What hubris?
Oh dear. Andrew Bolt has gone into martyr overdrive today in celebrating the ten year anniversary of his column in the Herald Sun.
Here’s yet another page or more of me telling you what I think. Such arrogance.
And the worst is that this has been going on for a decade. In fact, it was this week 10 years ago that I was given this twice-weekly column.
Bolta reckons he’s learned a few lessons in those ten years. Let’s have a look at them one-by-one.
Lesson 1: Don’t be shy. If I don’t fill this column space, it’s sure to be filled by an even greater idiot.
Proof?
For instance, if I hadn’t filled this space with columns warning that then Labor leader Mark Latham had character flaws that could “completely destroy not just Latham, but Labor”, you’d almost certainly have had to read the exact opposite, given almost every other columnist supported him.

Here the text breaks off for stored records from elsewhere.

Calculations on the point defect Sn_Al in K2H2AlOF5 (space group Cmcm, #63) (substitution level 1/4) with DFT (PBEsol) yield a calculated widest DOS gap near the Fermi level E_F of 2.874 eV and a calculated E_gap (HOMO-LUMO) of 0.284 eV.

Calculations on Bi3TiBa (space group P63/mmc, #194) with PBEsol+DMFT yield a largest long-lived d-shell local moment in the paramagnetic state of 0.150 μ_B, a highest instantaneous on-site magnetic moment of the d electrons of 1.624 μ_B and a quasiparticle mass enhancement of 1.090.

Calculations on a (100) film of HfWTi2O8 (about 10 Å thick ({100} on the underlying tetragonal axes)) with DFT (PBEsol) yield a total magnetic moment per atom of 0.13 μ_B/atom.

Calculations on the neutral point defect Al_Au in AlAuS2 (space group P2/c, #13) (supercell size: 32 atoms) with r2SCAN meta-GGA yield an average outward breathing displacement of the defect's nearest neighbours of 0.210 Å and a displacement d_max of the most displaced host atom of 0.464 Å.

With r2SCAN meta-GGA, we obtain for VH4O2Cl2 (space group C2/m, #12) (remark: not the ground state) a total magnetic moment per atom of 0.33 μ_B/atom.

Calculations on NbK3Se2Te2 (1 1 0) (space group Fmm2, #42) (12.1 Å slab) with HISS yield a calculated energy gap of 2.42 eV.

With HISS, we obtain for the neutral point defect Zn_Au (14-fold site) in Zn6Au6Ca (space group P6/mmm, #191) (supercell size: 39 atoms) an electronic density of states near the Fermi level (within about 0.4 eV) of 0.276 states/eV per atom.

With HSE06+D3, we obtain for a two-dimensional structure of BiNO4 (space group Aem2, #39) (1L) a calculated energy gap of 4.41 eV.

Calculations on a film with its surfaces parallel to the (0001) planes of Co9Nb2Ta (about 12 Å thick, orientation given in the ordered crystal's axes, with platinum in place of the outermost cobalt) with optB86b-vdW yield a total magnetic moment per atom of 0.15 μ_B/atom.

With HSE06 hybrid DFT, we obtain for the (110) surface of Pb2HgF6 (space group Immm) (10.0 Å film) a surface energy γ of 0.15 J/m2.

With DFT (PBEsol), we obtain for the neutral point defect Va_In (site 1 of 5) in In7AgBa2 (space group P-4m2, #115) (supercell size: 30 atoms) an electronic density of states near the Fermi level (within about 0.4 eV) of 0.432 states/eV per atom.

Calculations on the neutral point defect Se_Mo in MoW3Se4Te4 (space group P-6m2, #187) (supercell size: 48 atoms) with mBEEF (remark: doubtful: the moment doesn't fit the electron count, so bands are partly filled on this k-mesh) yield a total spin moment per cell of 0.658 μ_B and a maximum spin magnetic moment on a single atom of 0.310 μ_B.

Truth be told, I didn’t realise that Bolta was single handedly responsible for Mark Latham losing the 2004 election. I was under the impression that Latham was single handedly responsible for Latham losing the election.
Lesson 2: Toot your own triumphs.
As shown. After all, when you start criticising fellow journalists, you’re up for pack-payback, and it’s wise to give readers some reason to think you’re not as advertised: a “village idiot”, “extremist”, “lap-dog”, “mad professor”, and, of course, “racist”.
Of course, Andy. You talk yourself up only to defend yourself. Nothing to do with being full of yourself.
Lesson 3: Facts seem barely to count against a moral crusade.
So Bolta has made it his stock in trade to counter with carefully selected facts that support his own moral crusade.
Lesson 4: The more moral the campaign, the less likely journalists are to tell the truth.
[…]
Here, for instance, are some of the facts which I found the more fashionable journalists refusing to report for fear the truth would destroy their Truth.
- The world stopped warming in 1998.
- No one can name even 10 Aboriginal children stolen from their parents just because they were black.
[…]
- Several people “helped” by euthanasia guru Philip Nitschke were not dying, or even in pain.
Name just three, Andrew. Just three. (Also, do you like the way he uses a capital ‘T’ for the other journalists’ “Truth”?)
Lesson 5: Reporting facts that others won’t will make you seem mad.
Oops.
Your seeming mad has to do with other things, Andy.
Lesson 6. But being wrong hurts more than being mocked.
At first that wasn’t so. Who wants to be thought evil or dumb?
But keep your job and your cool long enough, and the truth will quietly out.
If there’s one thing that Bolta has never been able to keep, it’s his cool. A shriller, more grumpy “journalist” the world has never seen.
Lesson 7: When facts alone don’t count, naming and shaming might.
[…]
I started to call Prof Robert Manne, the leading theorist of the “stolen generations”, its leading “propagandist” instead, and I challenged him: “Name just 10 truly ‘stolen’ children.”
Personalising it like this invites revenge, that’s true, and can seem too nasty. But it can also hotly prod a response when cold facts don’t.
Manne, enraged, decided to take our debate public - to the Melbourne Writers’ Festival - and the rest is history, Manne and his list included. Just name 10, Robert.
Oh, I see. All that shrill stuff is just a journalistic tool to out Truth (sic). Makes perfect sense.
Lesson 8 - There is no “everyone”.
When someone says “everyone agrees”, they usually mean everyone like them - and that is especially true when “everyone” is the teacher-preacher class that hogs microphones, pulpits and newspaper keyboards, drowning out debate.
And Bolta sure does have a hard time getting heard. He has a twice weekly, full page column in Australia’s best selling newspaper, he appears regularly on several radio stations, he is a panelist on Insiders, and next week he’s following in Timmeh Blair’s underwhelming footsteps and appearing on Q & A. Those damn lefties and their debate-stifling ways.
On the set of Insiders I had to be given the lone chair on the far right of the screen. This, because I had the nerve to share the judgment of most Australians over four elections.
Hearts fucking bleed, Bolta.
But what is the moral of Bolta’s tale of self-love?
And that brings me to the ultimate lesson I’ve learned over these 10 years: that it’s best to write for your readers, not your peers.
Some may think you a fool or a bighead and too often wrong. But if most figure you’re just trying your best to describe things as they are, you might just have a job for a decade.
And may you bring us regular doses of “journalistic” hilarity for another ten years to come, Andy. Happy birthday.